The trick is keeping the photons inside the cavity long enough so that physicists can adjust their frequency and enable them to push and tug the mirror in the right way, like pushing a swing at the proper moment. In the November 2 Nature researchers demonstrated two ways to do so: In the first, a French and an Austrian group chose to construct highly reflective cavities, each capped on one end by a flexible beam that acted as a high quality mirror. Both teams cooled their devices from room temperature down to 10 kelvins or less. In the second method, a group from the University of California, Santa Barbara, replaced the beam with a diving-board-like cantilever holding a mirror. By bouncing laser light into the cavity the physicists monitored the position of the cantilever. They then fed this information to a second laser that actively damped the cantilever's motion by applying pressure near its base. The result: a chilly 0.135 kelvin.

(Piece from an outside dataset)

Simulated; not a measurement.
{"formula": "Rb2PtS2", "space_group": "Immm", "property": "infrared spectrum", "method": {"name": "r²SCAN+rVV10, from the harmonic vibrations at Γ and the Born charges, with the response to a field in r²SCAN", "program": "dft", "known_error": "In our tests of r²SCAN on 200 measured infrared and Raman lines of 41 crystals, half of the frequencies were within 1.6% and nine in ten within 7%, soft ones worst, but no intensity was compared with a measurement."}, "notes": ["By symmetry, the optical modes are 2Ag + B1g + B2g + 2B3g, seen in Raman spectra alone; and 2B1u + 2B2u + 2B3u, seen in infrared spectra alone.", "Only a few kinds of bond are examined in naming a mode's motion, so it may also stretch others.", "The lines are at their harmonic, transverse frequencies. Stability away from Γ wasn't calculated. Intensities are areas, averaged over directions and for a mole of the formula as it's written. A relative one has the largest as 100, and is null where symmetry forbids the line. Brackets give the direction of the field that is absorbed. Only the main shares of the kinetic energy are given.", "The values leave out spin–orbit coupling.", "The remaining notes are on the crystal's structure and ground state.", "The gap in r²SCAN+rVV10 is typically 20 to 30% too narrow, by our tests."], "caution": "The crystal's structure or ground state is in some doubt; see the notes after the results.", "structure": {"cell": {"a": 3.636, "b": 7.253, "c": 9.773}, "sites": [["Rb", "4i", 0, 0, 0.3083], ["Pt", "2b", 0, 0.5, 0.5], ["S", "4g", 0, 0.2106, 0]], "relaxed_in": "r²SCAN+rVV10", "starting_structure": "a measured one from the Crystallography Open Database"}, "values": {"infrared_active_lines": 6, "strongest_line_cm-1": 305, "its_intensity_km_per_mol": 339, "total_intensity_km_per_mol": 594, "highest_polar_longitudinal_frequency_cm-1": 335, "lines": [{"frequency_cm-1": 64, "symmetry": "B2g", "relative_intensity": null, "raman_active": true, "kinetic_energy": "Rb 100%"}, {"frequency_cm-1": 66, "symmetry": "B3g", "relative_intensity": null, "raman_active": true, "kinetic_energy": "Rb 78%, S 22%"}, {"frequency_cm-1": 79, "symmetry": "B3u (∥ a)", "relative_intensity": 8, "raman_active": false, "kinetic_energy": "Rb 60%, Pt 33%"}, {"frequency_cm-1": 80, "symmetry": "B2u (∥ b)", "relative_intensity": 14, "raman_active": false, "kinetic_energy": "Rb 60%, Pt 35%"}, {"frequency_cm-1": 101, "symmetry": "B1u (∥ c)", "relative_intensity": 14, "raman_active": false, "kinetic_energy": "Rb 54%, Pt 46%"}, {"frequency_cm-1": 102, "symmetry": "Ag", "relative_intensity": null, "raman_active": true, "kinetic_energy": "Rb 99%"}, {"frequency_cm-1": 141, "symmetry": "B3g", "relative_intensity": null, "raman_active": true, "kinetic_energy": "S 78%, Rb 22%"}, {"frequency_cm-1": 198, "symmetry": "B1u (∥ c)", "relative_intensity": 15, "raman_active": false, "kinetic_energy": "S 85%"}, {"frequency_cm-1": 304, "symmetry": "B1g", "relative_intensity": null, "raman_active": true, "kinetic_energy": "S 100%", "motion": "stretches Pt–S"}, {"frequency_cm-1": 305, "symmetry": "B3u (∥ a)", "relative_intensity": 100, "raman_active": false, "kinetic_energy": "S 78%, Pt 21%", "motion": "stretches Pt–S"}, {"frequency_cm-1": 306, "symmetry": "B2u (∥ b)", "relative_intensity": 25, "raman_active": false, "kinetic_energy": "S 80%, Pt 19%", "motion": "stretches Pt–S"}, {"frequency_cm-1": 353, "symmetry": "Ag", "relative_intensity": null, "raman_active": true, "kinetic_energy": "S 99%", "motion": "stretches Pt–S"}]}, "ground_state": {"method": "r²SCAN+rVV10", "program": "dft", "energy_above_hull_meV_per_atom": 0, "magnetic_order": "none"}, "notes_on_the_results": {"notes": ["The Born charges, as means over directions and each element's atoms, are 1.23 for Rb, 0.45 for Pt and −1.46 for S. A line's dipole needn't follow from the mean Born charges, since their principal values run from −1.12 to 2.46 for Pt and from −2.26 to −0.86 for S.", "The remaining notes are on the crystal's structure and ground state.", "Learned potentials relaxed some other structures of this formula and put them higher, and DFT didn't calculate them, so one may still be lower."]}, "run_times": {"this_property": ["r²SCAN+rVV10 finite-difference Γ-point phonons with their ground state (5 atoms, 135 k-points): 16 s on 16 vCPUs (Intel Xeon).", "r²SCAN DFPT permittivity and Born charges with their ground state (5 atoms, 135 k-points, further k-points of its own for the field's response): 39 s on 4 vCPUs (AMD EPYC).", "Together these used 6.9 vCPU-minutes."]}}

"Although spotting intriguing quantum mechanical effects is probably still some distance away, the research marks a promising step in that direction," writes physicist Khaled Karrai of Ludwig Maximilians University in Munich in an accompanying editorial. Observing quantum superpositions will require cooling to a few thousandths of a kelvin or less, Karrai points out. Right now heat is probably seeping in through the mirror's flexible attachments and by absorption of light, he notes.